### What the task requires
Transcribe only part of the material below: the lines from the one containing "formation energy: -3.36 eV/atom" through the one containing "highest zone-center phonon frequency: 681", inclusive, exactly as written.

### Input

Simulation summary

Sr2HfZrO6 in Pmna
functional: DFT-PBE
formation energy: -3.36 eV/atom

Pt4Pd2Ge3 in Amm2, orthorhombic, in the Pt4Ni2Ge3 lattice
functional: DFT-PBE
mean distance to the nearest neighbour: 2.473 Å
mean distance from the Pd site to its 4 nearest neighbours: 2.453 Å

Sn4C3Ge in Amm2, orthorhombic
functional: rev-vdW-DF2
density of states within about 0.2 eV of the Fermi level: 0.076 states/eV per atom

MgO in P4/nmm, tetragonal
functional: DFT (LDA)
remark: without LO-TO splitting
highest zone-center phonon frequency: 681 cm-1
expt.: MgO (rocksalt, Fm-3m): highest zone-centre phonon = 396.5 cm⁻¹ (single crystal, 295 K, infrared reflectance)

CoAgAl2 in P4/mmm, tetragonal, uniaxially strained by +1% along [001]
functional: DFT-PBEsol
remark: without LO-TO splitting
highest zone-center phonon frequency: 351 cm-1

PbHf2SiO8 in P2, monoclinic
functional: CHGNet 0.3.0 (machine-learned potential)
lowest optical phonon at the zone centre (negative if imaginary): 78.74 cm⁻¹

2H-InAs, at a pressure of 3 GPa
functional: DFT-PBE
theoretical band gap: 0.00 eV
expt.: InAs (wurtzite, P63mc): band gap = 0.48 eV (nanostructure, 10 K, polarized photocurrent spectroscopy)

NbAl5 in P6_322, hexagonal
functional: DFT-r2SCAN
remark: without LO-TO splitting
highest zone-center phonon frequency: 378 cm-1

InGaS2, nanosheet
functional: DFT-r2SCAN
mean distance to the nearest neighbour: 2.435 Å
height between the outermost atoms: 4.897 Å
lattice constant a: 3.727 Å
mean distance from the S site to its 3 nearest neighbours: 2.435 Å

TiNbAlC in P6_3mc, hexagonal
functional: optB88-vdW
remark: doubtful: it includes the strain energy of another functional's geometry
formation energy: -0.72 eV/atom

TaCr5N6 in P-6m2, hexagonal
functional: LAK
density of states within about 0.4 eV of the Fermi level: 0.683 states/eV per atom

In2S3 in R-3m, -0.75% biaxial strain in the (0001) plane
functional: PBE+D3(BJ)
energy relative to the unstrained cell: 1.152 meV/atom
mean in-plane stress, positive in tension: -1.083 GPa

### Solved exercise
formation energy: -3.36 eV/atom

Pt4Pd2Ge3 in Amm2, orthorhombic, in the Pt4Ni2Ge3 lattice
functional: DFT-PBE
mean distance to the nearest neighbour: 2.473 Å
mean distance from the Pd site to its 4 nearest neighbours: 2.453 Å

Sn4C3Ge in Amm2, orthorhombic
functional: rev-vdW-DF2
density of states within about 0.2 eV of the Fermi level: 0.076 states/eV per atom

MgO in P4/nmm, tetragonal
functional: DFT (LDA)
remark: without LO-TO splitting
highest zone-center phonon frequency: 681 cm-1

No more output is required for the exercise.